Nasstar Plc (LON:NASA) Chief Executive Officer Nigel Redwood caught up with DirectorsTalk for an exclusive interview to discuss their latest trading update for the year ended 31st December 2017
Q1: This morning we saw the announcement of your trading update for the year ended 31st December 2017, a pretty positive performance, can you explain to us what’s driven this?
A1: I’d like to think it’s a very positive performance and can be attributed really to the real focus down on our strategy to integrate the business and become one company. You’ll know from our history that we’ve made many acquisitions since 2014 and 2017 was really about making sure that we could integrate those, take advantages of the revenue synergies but also the cost synergies that those acquisitions generated.
Q2: How did you achieve a swing to a net cash position from the prior net debt situation that you were in?

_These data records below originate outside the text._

Simulation summary

BaSiP$_{2}$O$_{8}$ [C2/m] was studied in mBJ, where its theoretical minimum vertical band gap equals 8.208 eV.
TiPt3S4Se4 [P3m1] (at 1 GPa) was studied in GFN1-xTB (tight binding) (remark: doubtful: it relaxed to a cell whose proportions differ from the given one's by over 8%), where its electronic DOS in a window of about ±0.4 eV centered on the Fermi energy equals 0.868 states/eV per atom.
Mg$_{2}$CuInSe$_{4}$ [P1] (ordered, space group P1, 54% unlike pairs) was studied in PBEsol, where its formation energy equals -0.77 eV per atom.
HfTiNb$_{2}$Se$_{2}$Te$_{6}$ [P1] was studied in HISS, where its theoretical VBM–CBM gap equals 0.00 eV.
MgAl$_{2}$O$_{4}$ [R3m] (-3.6% axial strain in the [11$\bar{2}$0] direction) was studied in GW (G₀W₀@r2SCAN), where its theoretical VBM–CBM gap equals 7.62 eV.
Ti$_{2}$NbCu$_{12}$ [I4/m] was studied in r2SCAN+SOC, where its electronic DOS in a window of about ±0.4 eV centered on the Fermi energy equals 0.543 states/eV per atom.
vacancy-ordered double perovskite PtCs2Cl6 was studied in PBEsol, where its volume per atom equals 29.4 A^3/atom. In experiments on it, the volume is 29.41 Å³/atom (diffraction).
C$_{18}$H$_{10}$F$_{3}$NO$_{6}$S$_{4}$ [P$\bar{1}$] (at p = 3 GPa) was studied in r2SCAN+D3(BJ), where its volume per atom equals 9.9 A^3/atom. In experiments on C18H10F3NO6S4 (P-1) at ambient pressure, the volume is 11.74 Å³/atom (300 K, diffraction).
LuAg$_{4}$ [I4/m] was studied in r2SCAN+rVV10, where its electronic DOS in a window of about ±0.2 eV centered on the Fermi energy equals 0.300 states/eV per atom.
Within LDA, TiMnCo$_{4}$Pb$_{2}$ [P4/nmm] is found to have a net magnetization of 0.87 μ_B/atom.
Pt$_{4}$ZrSTe$_{9}$ [Cm] (same cell size and shape as Hf$_{4}$ZrSTe$_{9}$) was studied in HSE06, where its theoretical VBM–CBM gap equals 0.00 eV.
Within AM05, cubic KNbO$_{3}$ is found to have a median optical transition energy E$_{med}$ of 4.584 eV.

{"formula": "LaCe₂In₂", "sg": "Imm2", "xc": "PET-OMat-S (machine-learned potential)", "remark": "doubtful: the cell and its end members may not have kept one structure", "enthalpy of mixing ΔH_mix from the Immm end members La₃In₂ and Ce₃In₂ [meV atom⁻¹]": 11.24}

crystal & space group & expt. & method & remark & formation energy per atom [eV atom⁻¹] \\
\hline
Sn3GeO4 & Cm & - & SevenNet-l3i5 (machine-learned potential) & doubtful: it includes the strain energy of another functional's geometry & -1.12 \\
CuAg2Ir3 & P3m1 & - & PET-OMat-S (machine-learned potential) & - & 0.20 \\
CdZn2Se3 & Cc & - & PBE & - & -0.67 \\
La3Co4In4 & C2/m & - & PBE & - & -0.14 \\
yttrium orthoaluminate (YAlO3) & R3m & YAlO3 (perovskite, Pnma): formation enthalpy -1813.4 kJ/mol (298 K) & PBE & - & -3.16 \\
Zn2PI & P-6m2 & - & PBEsol & - & -0.14 \\
W2Mo2S7Se & Pm & - & MS2 & doubtful: it includes the strain energy of another functional's geometry & -0.83 \\
Au3Sn & Fm-3m & - & PBEsol & - & -0.04 \\
Fe2Ti4B & Fd-3m & - & PBE & - & -0.23 \\
Hg7SSe6 & Imm2 & - & PBE+D3(BJ) & - & -0.26 \\
Pt2GeSi & P21 & - & PET-OMat-S (machine-learned potential) & - & -0.43 \\
SbB7N8 & Amm2 & - & PET-MAD-S 1.6 (machine-learned potential) & doubtful: it includes the strain energy of another functional's geometry & -0.73 \\
Ge2S2SeTe & P3m1 & - & PBE+D3(BJ) & - & -0.17 \\
MoW2NbS8 & P3m1 & - & r2SCAN & doubtful: it includes the strain energy of another functional's geometry & -1.01 \\
Zn5MgO6 & P3m1 & - & r2SCAN & - & -1.84 \\
Fe3Co4Ni2Si3 & P-3m1 & - & LDA & doubtful: it includes the strain energy of another functional's geometry & -0.35 \\
Ba2AsTaO6 & Pmm2 & - & MACE-MPA-0 (machine-learned potential) & - & -2.64 \\
NiFePBr & P3m1 & - & LDA & doubtful: it includes the strain energy of another functional's geometry & -0.32 \\
GaInN2 & Cm & - & r2SCAN & doubtful: it includes the strain energy of another functional's geometry & -0.30 \\
ScTaO4 & P21 & - & PBEsol & - & -3.28 \\
Na2NbAsO6 & R32 & - & PBEsol & - & -1.60 \\
WReS4 & P-6m2 & - & PBE & doubtful: it includes the strain energy of another functional's geometry & -0.56 \\
AlInAsSb & Pmm2 & - & PBE+D3(BJ) & - & -0.16 \\
ScInO3 & R32 & - & optB86b-vdW & doubtful: it includes the strain energy of another functional's geometry & -2.74 \\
According to r2SCAN+rVV10, YRhZn(100) surface (Pnma) has a specific surface energy of 1.63 J m⁻².

According to r2SCAN, La3Mg3Ni2Au(21-30) surface (P-62m) (spin polarization neglected) has a specific surface energy of 0.91 J m⁻².

According to r2SCAN+rVV10, Cs2YbI2Br2(110) surface (I4/mmm) has a specific surface energy of 0.32 J m⁻².

According to r2SCAN, CaRh2Ge2(001) surface (I4/mmm) (another cut of the same face) has a specific surface energy of 1.06 J m⁻².

At the r2SCAN+rVV10 level, epsilon-Au3In(100) surface shows a specific surface energy of 1.05 J m⁻².

At the r2SCAN+rVV10 level, LaAlF6(10-10) surface (R-3) shows a specific surface energy of 0.76 J m⁻².

At the r2SCAN level, SrNiSi(101) surface (Pnma) (spin polarization neglected) shows a specific surface energy of 0.64 J m⁻².

According to PBE, L21 ScAg2In(111) surface has a specific surface energy of 1.08 J m⁻².

According to r2SCAN, BaAgSb(10-11) surface (P6_3/mmc) has a specific surface energy of 0.65 J m⁻².

According to PBE, the (001) surface of CsLaRu4P4 (P4/mmm) has a specific surface energy of 0.27 J m⁻².

At the r2SCAN+rVV10 level, the (111) surface of YPd3H (Pm-3m) shows a specific surface energy of 1.14 J m⁻².

According to PBE, PtIn3(100) surface (P4_2/mnm) (remark: perhaps lowered by a distortion) has a specific surface energy of 0.36 J m⁻².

Calculated properties

r²SCAN run on Ag2ZnAsSe3S (P1) finished: mean distance from Se to its 4 nearest neighbours = 2.562 Å
HSE run on MgHgZn2Se2S2 (Cm) finished: mean distance from Se to its 4 nearest neighbours = 2.539 Å, mean distance from S to its 4 nearest neighbours = 2.445 Å
GGA-PBEsol run on HgZn4Se2S2Te (Pm) finished: mean distance from Se to its 4 nearest neighbours = 2.469 Å, mean distance from S to its 4 nearest neighbours = 2.379 Å
r²SCAN run on CdHgZn6Se8 (Cm) finished: mean distance from Se to its 4 nearest neighbours = 2.511 Å
GGA-PBEsol run on ordered HgSe0.25S0.75 (Cm) finished: mean distance from Se to its 4 nearest neighbours = 2.635 Å, mean distance from S to its 4 nearest neighbours = 2.553 Å
r²SCAN run on Cd3Zn3S2Te3Se (Pm) finished: mean distance from Se to its 4 nearest neighbours = 2.600 Å, mean distance from Te to its 4 nearest neighbours = 2.724 Å
HSE run on Cd8Mg2SeSTe8 (P1) finished: mean distance from Se to its 4 nearest neighbours = 2.671 Å
HSE run on Sn4Hg2Se3Te3 (Pm) finished: mean distance from Se to its 4 nearest neighbours = 2.874 Å
r2SCAN+D3(BJ) run on Ni10As2Te3Se (Amm2) finished: mean distance from Se to its 4 nearest neighbours = 2.319 Å
r²SCAN run on Cu2CdGeSeS3 (Cm) finished: mean distance from Se to its 4 nearest neighbours = 2.475 Å, mean distance from S to its 4 nearest neighbours = 2.351 Å
GGA-PBEsol run on Cu3SbTe3Se (Cm) finished: mean distance from Se to its 4 nearest neighbours = 2.449 Å, mean distance from Te to its 4 nearest neighbours = 2.612 Å
r²SCAN run on Pt5Se4 (P21/c) finished: mean distance from Se to its 4 nearest neighbours = 2.501 Å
DFT results

Task: estimate the vdW-DF-cx result for Mg2Zn5STe6 (Cm).
Answer: directionally averaged hole effective mass (harmonic mean) 0.397 m_e

Q: What does rev-vdW-DF2 give for HfSn2S5Se (Cm)?
A: The volume is 23.4 Å³ per atom.

Q: What does DFT (r2SCAN) give for spinel Sc2CdS4?
A: The formation energy per atom is -1.83 eV per atom.

Task: estimate the DFT (PBEsol) result for SrPt2B2 (Fddd).
Answer: formation energy per atom -0.52 eV per atom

{"compound": "hexagonal Ti5Sn4", "space_group": "P63/mcm, No. 193", "system": "neutral Ti-site vacancy (VTi) (7-fold site), 36-atom supercell", "method": "optPBE-vdW", "mean density of states in a window of roughly ±0.4 eV centred on E_F [states/eV per atom]": 0.873}
{"compound": "tetragonal Ti5Te4", "space_group": "I4/m, No. 87", "system": "Gd replacing Ti (GdTi) (12-fold site), substitution level 1/15", "method": "HSE06", "mean density of states in a window of roughly ±0.4 eV centred on E_F [states/eV per atom]": 0.423, "spin polarisation near the Fermi level [%]": -2.04, "total spin magnetic moment of the cell [μB]": 12.69, "highest spin moment of any atom [μB]": 7.395}
{"compound": "tetragonal In2ScPd3", "space_group": "P4/mmm, No. 123", "method": "LAK", "mean density of states in a window of roughly ±0.4 eV centred on E_F [states/eV per atom]": 0.415}
{"compound": "hexagonal Ti4N2PSb", "space_group": "P-6m2, No. 187", "system": "O replacing P (OP), substitution level 1/4", "method": "r2SCAN", "mean density of states in a window of roughly ±0.4 eV centred on E_F [states/eV per atom]": 0.539}
{"compound": "rhombohedral TiTa2NbMo4", "space_group": "R-3m, No. 166", "system": "neutral antisite Ti on the Ta sublattice (TiTa), 32-atom supercell", "method": "PBEsol", "mean density of states in a window of roughly ±0.4 eV centred on E_F [states/eV per atom]": 1.025}
{"compound": "orthorhombic Mn2Fe2CoNi11", "space_group": "Pmmm, No. 47", "method": "r2SCAN", "mean density of states in a window of roughly ±0.4 eV centred on E_F [states/eV per atom]": 0.518, "spin polarisation near the Fermi level [%]": -39.92, "highest spin moment of any atom [μB]": 3.488}
{"compound": "Ba2Ir3O8", "space_group": "C2/m", "system": "F substituting for O (site 2 of 3), 1 in 16", "method": "r2SCAN+D3(BJ)-ATM", "remark": "doubtful: the average over energy may be far from the value at the Fermi level itself, and can even change the other way", "mean density of states in a window of roughly ±0.4 eV centred on E_F [states/eV per atom]": 0.387}
{"compound": "Mg2WPd9", "space_group": "P4/mmm", "system": "neutral Pd-on-W antisite, 48-atom cell", "method": "WC", "mean density of states in a window of roughly ±0.4 eV centred on E_F [states/eV per atom]": 0.802}
{"compound": "tetragonal Mg2NiIn8", "space_group": "P4/mmm, No. 123", "system": "neutral Mg-site vacancy (VMg), 33-atom supercell", "method": "HSE06", "mean density of states in a window of roughly ±0.4 eV centred on E_F [states/eV per atom]": 0.350}
{"compound": "tetragonal MgAu6", "space_group": "P4/mmm, No. 123", "system": "neutral Au-site vacancy (VAu) (12-fold site), 28-atom supercell", "method": "r2SCAN+SOC", "mean density of states in a window of roughly ±0.4 eV centred on E_F [states/eV per atom]": 0.280}
{"compound": "α-WP2", "system": "neutral antisite P on the W sublattice (PW), 36-atom supercell", "method": "HSE06", "remark": "doubtful: the average over energy may be far from the value at the Fermi level itself, and can even change the other way", "mean density of states in a window of roughly ±0.4 eV centred on E_F [states/eV per atom]": 0.198}
{"compound": "rhombohedral Y7RuI12", "space_group": "R-3, No. 148", "system": "Br replacing I (BrI) (site 1 of 2), substitution level 1/24", "method": "r2SCAN", "mean density of states in a window of roughly ±0.4 eV centred on E_F [states/eV per atom]": 0.365, "spin polarisation near the Fermi level [%]": -26.60, "highest spin moment of any atom [μB]": 0.185}
{"compound": "Fe3Co4", "space_group": "R-3m", "system": "Cu substituting for Co (site 2 of 2), 1 in 16", "method": "HISS", "mean density of states in a window of roughly ±0.4 eV centred on E_F [states/eV per atom]": 0.198, "spin polarisation near the Fermi level [%]": -9.70, "total spin magnetic moment of the cell [μB]": 63.72, "highest spin moment of any atom [μB]": 3.346}
{"compound": "monoclinic RhPt8Pd2", "space_group": "C2/m, No. 12", "method": "r2SCAN+SOC", "mean density of states in a window of roughly ±0.4 eV centred on E_F [states/eV per atom]": 1.422}
{"compound": "monoclinic Sr5Ca2", "space_group": "C2/m, No. 12", "system": "neutral O in an interstitial position (O_i), 28-atom supercell", "method": "r2SCAN", "mean density of states in a window of roughly ±0.4 eV centred on E_F [states/eV per atom]": 1.131}
{"compound": "tetragonal Sc2CuSe4", "space_group": "I41/amd, No. 141", "system": "Br replacing Se (BrSe), substitution level 1/16", "method": "r2SCAN+SOC", "mean density of states in a window of roughly ±0.4 eV centred on E_F [states/eV per atom]": 0.462}
{"compound": "hexagonal Y3InN2", "space_group": "P63/mmc, No. 194", "system": "Gd replacing Y (GdY) (6-fold site), substitution level 1/18", "method": "HSE06", "mean density of states in a window of roughly ±0.4 eV centred on E_F [states/eV per atom]": 0.283, "spin polarisation near the Fermi level [%]": 0.02, "total spin magnetic moment of the cell [μB]": 7.329, "highest spin moment of any atom [μB]": 7.013}
{"compound": "monoclinic Zr3Nb4N7", "space_group": "Cm, No. 8", "system": "neutral Nb-site vacancy (VNb) (site 1 of 4), 42-atom supercell", "method": "r2SCAN+SOC", "mean density of states in a window of roughly ±0.4 eV centred on E_F [states/eV per atom]": 0.316}
{"compound": "rhombohedral Zr3N2", "space_group": "R-3c, No. 167", "method": "PBEsol", "mean density of states in a window of roughly ±0.4 eV centred on E_F [states/eV per atom]": 0.484}
{"compound": "rhombohedral Ba6IrPtAu2", "space_group": "R3, No. 146", "system": "neutral Pt self-interstitial (Pt_i), 30-atom supercell", "method": "HSE12s", "mean density of states in a window of roughly ±0.4 eV centred on E_F [states/eV per atom]": 0.540}
{"compound": "Sc2SnSe", "space_group": "R-3m", "method": "LDA", "mean density of states in a window of roughly ±0.4 eV centred on E_F [states/eV per atom]": 0.678}
{"compound": "hexagonal LaPt6Ge3Si", "space_group": "P-6m2, No. 187", "method": "BEEF-vdW", "mean density of states in a window of roughly ±0.4 eV centred on E_F [states/eV per atom]": 0.439}
{"compound": "hexagonal LaAlGe", "space_group": "P63/mmc, No. 194", "system": "neutral La-site vacancy (VLa) (site 2 of 2), 48-atom supercell", "method": "r2SCAN+SOC", "mean density of states in a window of roughly ±0.4 eV centred on E_F [states/eV per atom]": 0.297}
{"compound": "trigonal MnCo2Fe3", "space_group": "P-3m1, No. 164", "method": "PBEsol", "mean density of states in a window of roughly ±0.4 eV centred on E_F [states/eV per atom]": 1.111, "spin polarisation near the Fermi level [%]": 7.98, "highest spin moment of any atom [μB]": 2.545, "magnetocrystalline anisotropy per atom (positive favours an easy axis over an easy plane) [meV/atom]": -0.011, "magnetocrystalline anisotropy energy density (positive for an easy axis) [MJ/m³]": -0.157, "orbital magnetic moment μ_L of the most magnetic species [μB]": 0.050}
{"compound": "WC-type NbN", "space_group": "P-6m2", "system": "Sn substituting for Nb, 1 in 18", "method": "LDA", "mean density of states in a window of roughly ±0.4 eV centred on E_F [states/eV per atom]": 0.258}
{"compound": "monoclinic Zr5GaSn2", "space_group": "C2/c, No. 15", "method": "r2SCAN", "mean density of states in a window of roughly ±0.4 eV centred on E_F [states/eV per atom]": 0.884}
{"compound": "Ta4Cu3", "space_group": "P6/mmm", "system": "neutral Ta vacancy (14-fold site), 28-atom cell", "method": "r2SCAN", "mean density of states in a window of roughly ±0.4 eV centred on E_F [states/eV per atom]": 0.777}
{"compound": "B2 YRh", "space_group": "Pm-3m, No. 221", "method": "r2SCAN", "mean density of states in a window of roughly ±0.4 eV centred on E_F [states/eV per atom]": 0.458, "Hill shear modulus [GPa]": 33.76, "modulus of elasticity (Hill average) [GPa]": 92.42, "elastic stiffness constant C11 [GPa]": 153.7, "elastic stiffness constant C12 [GPa]": 98.88, "elastic stiffness constant C44 [GPa]": 38.80}
{"compound": "Zr3SSe3Te2", "space_group": "P3m1", "system": "P substituting for Te (site 1 of 2), 1 in 8", "method": "HSE12s", "mean density of states in a window of roughly ±0.4 eV centred on E_F [states/eV per atom]": 0.126}
{"compound": "tetragonal Ca3LaSn12", "space_group": "P4/mmm, No. 123", "method": "OFR2", "mean density of states in a window of roughly ±0.4 eV centred on E_F [states/eV per atom]": 0.456}
{"compound": "hexagonal Co6BSiGe", "space_group": "P-6, No. 174", "method": "r2SCAN", "mean density of states in a window of roughly ±0.4 eV centred on E_F [states/eV per atom]": 0.783, "spin polarisation near the Fermi level [%]": -68.53, "highest spin moment of any atom [μB]": 1.326}
{"compound": "tetragonal Mn6CoPt", "space_group": "P4/mmm, No. 123", "system": "neutral antisite Pt on the Co sublattice (PtCo), 32-atom supercell", "method": "r2SCAN", "remark": "doubtful: the cells may be in different spin or electronic states, so their differences needn't come from the stated change", "mean density of states in a window of roughly ±0.4 eV centred on E_F [states/eV per atom]": 0.839, "spin polarisation near the Fermi level [%]": 11.62, "total spin magnetic moment of the cell [μB]": 50.32, "highest spin moment of any atom [μB]": 3.131}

A2: Cash generation is obviously a very strong aspect of our business model, over 90% of our revenues are contracted recurring on 3-5 years and clients are invoiced quarterly or monthly in advance for our service, as a result, cash generation is a positive outcome of that model.
Historically, one of the acquisitions was previously funded through bank debt which is why we were in a net debt position, but we always knew that with the profile of our business and the cash generation model that we could turn that into, at least, breakeven this year. So, we were delighted to report a £1 million net cash position at the end of 2017.
Q3: Margins have increased over the period; do you expect this progress to continue? Could you also explain a little bit more about the Nasstar 10-19 programme?
A3: So, the Nasstar 10-19 programme was the 3-year plan we kicked off last year internally but also, we informed the city about that plan. That was very much around, focussed about, integrating the business to become one true business and for us to enjoy the synergies that that therefore brings.
The ultimate target on margin was to increase the EBITDA percentage from 20% of revenues at the end of 2016 to 25% of revenues by the end of 2019. So, obviously delighted in the first year to see our EBITDA margins increase in line with those plans at the end of 2017 so yes, we do expect to continue with that margin increasing up to 25% by the end of 2019.
Q4: So, what are the main focus areas for Nasstar in the next few months and how do you view the future?
A4: I view the future very positively, if I’m honest. We’ve got the Nasstar 10-19 programme so that was a 3-year strategy, 2018 represents the second year of that strategy and so, we’ve got a very clear focus and direction for the business.
The whole company is focussed on delivering on the strategic initiatives for 2018 and the ultimate result of that should be the financial performance that we’ve seen to date.